→ Study text:
╔══
As part of my everyday business, I have dealt with members of Armed Forces from all over the Western world, and I’m yet to meet a professional soldier (or aviator, or sailor) who “likes” war. War, if and when it happens, is their job, nothing more, nothing less.
The reason why I take time here to bring this up is, simply, because I don’t think that anybody – in or out of Uniform – is indifferent to the horrors of war. It is in that context that I present today’s work, and its “anti war” message. I am anti-war, but not anti-warfighter.

On the night of 14 November 1940, the city of Coventry was devastated by bombs dropped by the Luftwaffe. The Cathedral burned with the city, having been hit by several incendiary devices. The decision to rebuild the cathedral was taken the morning after its destruction; rebuilding would not be an act of defiance, but rather a sign of faith, trust and hope for the future of the world.
Her Majesty the Queen laid the foundation stone on 23 March 1956 and the new cathedral, designed by Basil Spence and built along side the ruins of the original millenium-old structure, was consecrated on 25 May 1962, in her presence. The reconsecration was an occasion for an arts festival, for which Michael Tippett wrote his opera King Priam and for which Benjamin Britten was commissioned to write a piece.

The Festival gave Britten a free hand in his choice of the genre of work, and he took the opportunity to fulfil a long-term general scheme to write a major choral work that had been at the back of his mind since the late 1940s. Of greater personal significance for Britten, however, was the platform the Coventry commission gave him to make a public statement about his strongly held pacifist beliefs. In War Requiem, Britten could speak out in opposition to war, violence and inhumanity. The resulting work was not meant to be a pro-British piece or a glorification of British soldiers, but a public statement of Britten's anti-war convictions. It was a denunciation of the wickedness of war, not of other men. The piece was also meant to be a warning to future generations of the senselessness of taking up arms against fellow men.
╚══
→ Exercise aim:
Using the text on Britten's War Requiem, explain in one to three sentences why the Coventry commission was of greater personal significance for Britten than the chance to fulfil his long-term scheme for a major choral work.

→ Provided material:
╔══
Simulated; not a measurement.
{"material": "amorphous SiO₂/largely crystalline HfO₂ with an oxide layer of 75% Li and 25% Th", "family": "dipole layers between amorphous silica and largely crystalline hafnia", "design": {"dopant": "Th", "codopant": "Li", "share": 75}, "added_cations_1e14_per_cm2": {"Li": 5.44, "Th": 1.81}, "method": "Learned potentials made this structure. NEP89 quenched the two films, and PET-MAD relaxed them, and then, with every mass set to 25 u, melted the middle of the stack at 5000 K, held it at 3200 K for 4.5 ps, cooled it to 1400 K in 9 ps and then to 100 K, and relaxed it. r²SCAN at 500 eV (PAW, Γ point, dipole correction) then relaxed it for up to 12 steps, towards 0.12 eV/Å. Atoms tagged 0 stayed where the potentials put them, and those tagged 2 moved as one body. The undoped stacks' and crystalline oxides' values were calculated beforehand in the DFT code, with the same PAW files. A threshold shift is the vacuum step of a blank, which is the same stack with a layer of HfO₂, less this stack's.", "check_against_measurements": "This method missed its check: for six elements, differences between mean shifts were 0.32 V off, where 0.25 was allowed and predicting no change gives 0.44. That supports a large change's direction, and not its size. The other quantities are unchecked. No measured shift was compared for Li. No measured shift was compared for Th.", "limits": "There is no silicon channel, gate metal or fixed charge, and the layer was put at the interface by hand. The potentials have no explicit long-range electrostatics. PET-MAD's energies favour large dipoles more than r²SCAN's do, so it probably exaggerates differences between layers. The slab's free faces can set its gap. The melt's height is fixed by an assumed volume for each oxide, which the added thickness mostly repeats.", "note": "This is one small glass. Its step scatters from glass to glass by 0.6 to 1.2 V, depending on the layer, so only the mean of many is a prediction. A state's shares are as the DFT code divides it among the atoms, and another division would give other shares.", "zero_of_the_shifts": "The blank only adds HfO₂ to HfO₂, which should shift nothing, yet its vacuum step lies 0.26 ± 0.05 V from that of the stack with no layer, for an unknown cause. So the zero of these shifts is unsure by about that much, and those from the blank were mostly more negative than the measured ones.", "threshold_shift_of_all_cells_V": {"mean": -0.895, "standard_error": 0.072, "cells": 128, "mean_from_the_stack_with_no_layer": -0.631}, "r2SCAN": {"vacuum_step_hafnia_less_silica_eV": -0.344, "slab_gap_eV": 3.979, "highest_filled_state_shares": {"Si": 0.0, "O": 0.95, "Hf": 0.04, "Li": 0.0, "Th": 0.0}, "lowest_empty_state_shares": {"Si": 0.07, "O": 0.46, "Hf": 0.09, "Li": 0.03, "Th": 0.35}, "threshold_shift_V": -1.272, "largest_force_left_eV_per_angstrom": 0.08, "dopants": {"Li": {"effective_coordination_number": 2.92, "oxygen_bond_angstrom": 1.967, "share_of_its_oxygens_on_Si": 0.11, "share_of_its_oxygens_on_Hf": 0.94}, "Th": {"effective_coordination_number": 5.71, "oxygen_bond_angstrom": 2.377, "share_of_its_oxygens_on_Si": 0.67, "share_of_its_oxygens_on_Hf": 0.58}}, "Si_O_Si_bridges": 43, "oxygens_on_one_Si": 10, "O_O_bonds": 0}, "structure_from_the_learned_potentials": {"cell_angstrom": [10.5, 10.5, 28.0], "elements": "Si O Si O O O O O O Si O O O O Si Si O Si O Si O O O O Si O Si Si O O Si O O Si Si Si O O O Si O Si O O O Si Si Si Si O O O O O O O O O O O Si Si O O Si O O Si O O O O Hf O O O O O O O O O O O Hf Hf Hf O Hf O O O O O Hf Hf O O Hf O Hf O O O Hf O O O O Hf Hf O O Hf O O O O Hf Hf O O Hf Hf O O Hf O O Hf O O O Hf Hf O O O Hf O Hf O Hf O Li O O Li Li O O Li Th Li Li O Th O O", "tags": "111010101100101011100001100001100000100110101101111001101110001000011100111121222112111212221112212122221211222122212111211211122111122112212222111111111111111", "positions_angstrom": [[6.715, 9.554, 13.69], [1.005, 9.518, 11.92], [1.303, 8.397, 10.814], [9.895, 1.526, 6.116], [9.195, 2.488, 12.398], [2.95, 8.216, 5.394], [6.175, 9.667, 12.159], [3.954, 6.67, 8.819], [0.012, 4.248, 11.074], [2.724, 2.179, 13.718], [7.539, 0.433, 5.347], [5.524, 9.154, 5.319], [10.335, 1.554, 10.337], [8.316, 4.594, 7.759], [6.656, 9.047, 10.768], [4.426, 3.384, 8.642], [2.115, 5.73, 13.88], [7.277, 4.349, 8.982], [2.17, 2.547, 10.268], [0.412, 2.685, 6.659], [1.203, 8.597, 7.305], [1.874, 0.763, 8.283], [1.94, 2.366, 6.242], [6.925, 5.533, 10.04], [8.002, 6.264, 10.996], [10.326, 4.081, 6.094], [7.068, 9.426, 5.789], [8.041, 10.284, 8.389], [0.317, 2.795, 8.288], [5.37, 8.611, 9.923], [3.48, 4.951, 13.509], [9.375, 7.399, 7.339], [2.1, 6.208, 6.888], [9.219, 7.242, 5.722], [4.06, 9.236, 6.048], [2.875, 1.327, 7.093], [2.65, 0.784, 14.455], [3.12, 4.274, 8.313], [8.546, 5.795, 5.397], [9.44, 2.869, 10.858], [8.382, 9.751, 13.6], [1.636, 7.568, 6.115], [7.577, 7.794, 11.174], [5.764, 4.244, 8.288], [8.154, 3.276, 9.946], [3.415, 2.985, 11.198], [8.265, 1.59, 6.224], [4.051, 8.272, 9.087], [0.323, 5.77, 10.434], [4.666, 3.01, 10.198], [7.566, 10.103, 9.913], [0.289, 7.352, 5.189], [3.415, 0.221, 6.049], [9.338, 6.225, 10.076], [2.744, 8.614, 10.031], [9.588, 9.929, 8.053], [8.263, 5.549, 12.424], [3.302, 4.431, 11.959], [3.473, 3.513, 14.462], [7.849, 1.303, 7.803], [10.303, 8.498, 8.103], [2.657, 5.803, 8.363], [1.294, 5.716, 9.194], [7.112, 9.356, 7.421], [8.732, 4.411, 6.216], [4.313, 8.902, 7.6], [8.168, 8.371, 5.188], [1.097, 1.821, 9.306], [0.401, 9.072, 14.934], [0.166, 8.367, 9.657], [4.19, 2.051, 7.739], [7.878, 3.098, 5.723], [4.136, 10.428, 15.719], [7.799, 5.268, 19.059], [7.414, 2.01, 17.317], [8.409, 3.93, 14.681], [0.645, 4.137, 22.811], [9.596, 3.945, 17.437], [4.147, 4.138, 22.812], [0.646, 9.387, 22.812], [9.398, 1.728, 20.802], [4.078, 0.48, 19.211], [2.552, 8.043, 18.246], [7.646, 9.386, 22.811], [7.244, 8.988, 17.821], [5.059, 6.946, 15.588], [5.928, 5.451, 18.398], [4.148, 9.386, 22.812], [2.295, 6.092, 18.231], [5.897, 9.703, 20.992], [5.895, 1.73, 20.802], [9.398, 9.703, 20.991], [8.733, 7.812, 18.444], [3.634, 8.387, 15.171], [1.643, 7.32, 15.155], [2.396, 8.236, 22.382], [4.143, 6.946, 22.749], [3.288, 6.081, 16.274], [9.398, 2.986, 22.384], [5.962, 7.338, 17.416], [4.147, 5.571, 21.282], [7.649, 4.137, 22.812], [7.649, 6.944, 22.752], [4.148, 1.696, 22.759], [8.916, 8.097, 14.977], [2.396, 4.455, 20.993], [0.73, 6.616, 16.743], [2.429, 10.451, 16.858], [9.398, 4.45, 20.989], [5.897, 2.986, 22.385], [9.398, 8.235, 22.383], [5.245, 3.436, 18.355], [0.647, 6.944, 22.756], [4.148, 0.324, 21.286], [2.391, 6.982, 20.798], [4.116, 5.737, 19.158], [0.648, 1.696, 22.758], [1.063, 6.84, 11.438], [4.054, 3.726, 16.656], [2.434, 9.894, 18.692], [2.399, 1.734, 20.804], [8.412, 9.432, 16.351], [8.783, 2.716, 16.181], [2.397, 2.988, 22.387], [0.571, 10.436, 19.144], [5.542, 10.069, 17.223], [9.43, 6.039, 17.781], [5.898, 4.454, 20.994], [5.898, 6.979, 20.8], [5.774, 1.384, 18.318], [10.041, 1.373, 15.371], [8.491, 6.505, 16.074], [2.501, 3.983, 17.768], [7.648, 0.321, 21.285], [0.646, 5.573, 21.282], [7.464, 0.1, 19.097], [4.51, 1.805, 16.538], [7.647, 1.694, 22.754], [0.648, 0.323, 21.285], [0.545, 5.707, 19.152], [7.649, 5.57, 21.283], [9.4, 6.979, 20.8], [5.897, 8.236, 22.382], [2.398, 9.707, 20.995], [2.603, 3.088, 19.419], [1.214, 2.657, 13.376], [3.613, 1.922, 12.377], [6.968, 5.002, 13.807], [9.01, 3.621, 19.27], [5.76, 0.036, 14.494], [5.648, 5.041, 16.398], [9.326, 0.663, 18.986], [10.447, 0.459, 13.367], [9.941, 8.471, 19.582], [0.678, 0.014, 16.25], [4.86, 5.711, 13.856], [10.132, 4.63, 13.521], [10.338, 6.75, 14.153], [6.698, 8.042, 14.433]]}, "structure_after_r2SCAN": {"cell_angstrom": [10.5, 10.5, 28.0], "elements": "Si O Si O O O O O O Si O O O O Si Si O Si O Si O O O O Si O Si Si O O Si O O Si Si Si O O O Si O Si O O O Si Si Si Si O O O O O O O O O O O Si Si O O Si O O Si O O O O Hf O O O O O O O O O O O Hf Hf Hf O Hf O O O O O Hf Hf O O Hf O Hf O O O Hf O O O O Hf Hf O O Hf O O O O Hf Hf O O Hf Hf O O Hf O O Hf O O O Hf Hf O O O Hf O Hf O Hf O Li O O Li Li O O Li Th Li Li O Th O O", "tags": "111010101100101011100001100001100000100110101101111001101110001000011100111121222112111212221112212122221211222122212111211211122111122112212222111111111111111", "positions_angstrom": [[6.543, 9.45, 13.739], [0.963, 9.467, 11.948], [1.295, 8.374, 10.824], [9.895, 1.526, 6.116], [9.112, 2.438, 12.369], [2.95, 8.216, 5.394], [6.115, 9.627, 12.172], [3.954, 6.67, 8.819], [-0.008, 4.201, 11.082], [2.601, 2.047, 13.708], [7.539, 0.433, 5.347], [5.524, 9.154, 5.319], [10.29, 1.518, 10.294], [8.316, 4.594, 7.759], [6.642, 9.034, 10.785], [4.426, 3.384, 8.642], [1.929, 5.568, 13.942], [7.276, 4.351, 8.98], [2.129, 2.523, 10.27], [0.412, 2.685, 6.659], [1.203, 8.597, 7.305], [1.874, 0.763, 8.283], [1.94, 2.366, 6.242], [6.931, 5.553, 10.011], [7.983, 6.246, 11.022], [10.326, 4.081, 6.094], [7.068, 9.426, 5.789], [8.041, 10.284, 8.389], [0.317, 2.795, 8.288], [5.371, 8.601, 9.915], [3.313, 4.822, 13.576], [9.375, 7.399, 7.339], [2.1, 6.208, 6.888], [9.219, 7.242, 5.722], [4.06, 9.236, 6.048], [2.875, 1.327, 7.093], [2.505, 0.642, 14.433], [3.12, 4.274, 8.313], [8.546, 5.795, 5.397], [9.41, 2.823, 10.846], [8.21, 9.662, 13.712], [1.636, 7.568, 6.115], [7.572, 7.785, 11.195], [5.764, 4.244, 8.288], [8.131, 3.267, 9.934], [3.367, 2.929, 11.216], [8.265, 1.59, 6.224], [4.046, 8.271, 9.091], [0.338, 5.732, 10.469], [4.62, 3.006, 10.211], [7.557, 10.084, 9.914], [0.289, 7.352, 5.189], [3.415, 0.221, 6.049], [9.349, 6.212, 10.15], [2.735, 8.611, 10.03], [9.588, 9.929, 8.053], [8.159, 5.49, 12.438], [3.209, 4.352, 12.007], [3.315, 3.368, 14.498], [7.849, 1.303, 7.803], [10.303, 8.498, 8.103], [2.657, 5.803, 8.363], [1.293, 5.702, 9.206], [7.112, 9.356, 7.421], [8.732, 4.411, 6.216], [4.313, 8.902, 7.6], [8.168, 8.371, 5.188], [1.069, 1.8, 9.302], [0.205, 8.934, 14.979], [0.163, 8.354, 9.654], [4.19, 2.051, 7.739], [7.878, 3.098, 5.723], [3.881, 10.246, 15.768], [7.516, 5.072, 19.128], [7.105, 1.817, 17.303], [8.221, 3.761, 14.7], [0.345, 3.919, 22.884], [9.278, 3.772, 17.487], [3.847, 3.919, 22.884], [0.346, 9.168, 22.885], [9.098, 1.51, 20.875], [3.801, 0.271, 19.266], [2.276, 7.862, 18.33], [7.347, 9.167, 22.884], [7.001, 8.815, 17.87], [4.811, 6.778, 15.693], [5.639, 5.273, 18.498], [3.848, 9.168, 22.884], [2.002, 5.909, 18.318], [5.598, 9.485, 21.065], [5.595, 1.512, 20.875], [9.098, 9.484, 21.064], [8.439, 7.611, 18.542], [3.408, 8.218, 15.23], [1.434, 7.143, 15.25], [2.096, 8.017, 22.455], [3.844, 6.727, 22.822], [3.023, 5.951, 16.354], [9.098, 2.768, 22.457], [5.709, 7.165, 17.51], [3.847, 5.352, 21.354], [7.349, 3.918, 22.885], [7.349, 6.726, 22.825], [3.848, 1.478, 22.831], [8.691, 7.943, 15.029], [2.097, 4.237, 21.066], [0.462, 6.439, 16.821], [2.131, 10.241, 16.877], [9.098, 4.232, 21.062], [5.597, 2.767, 22.458], [9.098, 8.017, 22.456], [4.968, 3.24, 18.429], [0.347, 6.726, 22.829], [3.848, 0.106, 21.359], [2.091, 6.763, 20.871], [3.815, 5.53, 19.231], [0.348, 1.477, 22.83], [1.093, 6.819, 11.444], [3.794, 3.531, 16.747], [2.149, 9.721, 18.73], [2.099, 1.515, 20.876], [8.26, 9.248, 16.46], [8.512, 2.536, 16.217], [2.097, 2.769, 22.459], [0.28, 10.25, 19.198], [5.292, 9.875, 17.253], [9.145, 5.863, 17.836], [5.598, 4.235, 21.066], [5.598, 6.761, 20.873], [5.495, 1.19, 18.376], [9.844, 1.24, 15.458], [8.219, 6.368, 16.128], [2.211, 3.806, 17.812], [7.348, 0.102, 21.357], [0.347, 5.354, 21.355], [7.179, -0.082, 19.155], [4.218, 1.611, 16.617], [7.347, 1.476, 22.827], [0.349, 0.105, 21.358], [0.241, 5.506, 19.215], [7.349, 5.352, 21.355], [9.1, 6.76, 20.873], [5.597, 8.018, 22.454], [2.098, 9.489, 21.067], [2.258, 2.886, 19.478], [1.083, 2.506, 13.395], [3.526, 1.836, 12.378], [6.825, 4.898, 13.831], [8.724, 3.463, 19.326], [5.519, -0.124, 14.534], [5.359, 4.87, 16.502], [9.045, 0.48, 19.106], [10.365, 0.284, 13.509], [9.652, 8.253, 19.68], [0.261, -0.23, 16.473], [4.675, 5.592, 13.947], [9.963, 4.46, 13.556], [10.148, 6.588, 14.243], [6.528, 7.924, 14.456]]}, "run_times": ["melt and quench of 2 cells with the learned potential PET-MAD, 64 runs (159 atoms): 2,558 to 6,768 s each on 4 vCPUs (AMD EPYC, Intel Xeon).", "r²SCAN relaxation, 128 runs (159 atoms): 116 to 1,027 s each on 16 vCPUs (AMD EPYC, Intel Xeon).", "HSE06 single point, 4 runs (159 atoms): 545 to 753 s each on 16 vCPUs (Intel Xeon)."]}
╚══
→ Response area:
The commission gave Britten a platform to make a public statement about his strongly held pacifist beliefs. In War Requiem, he could speak out in opposition to war, violence and inhumanity.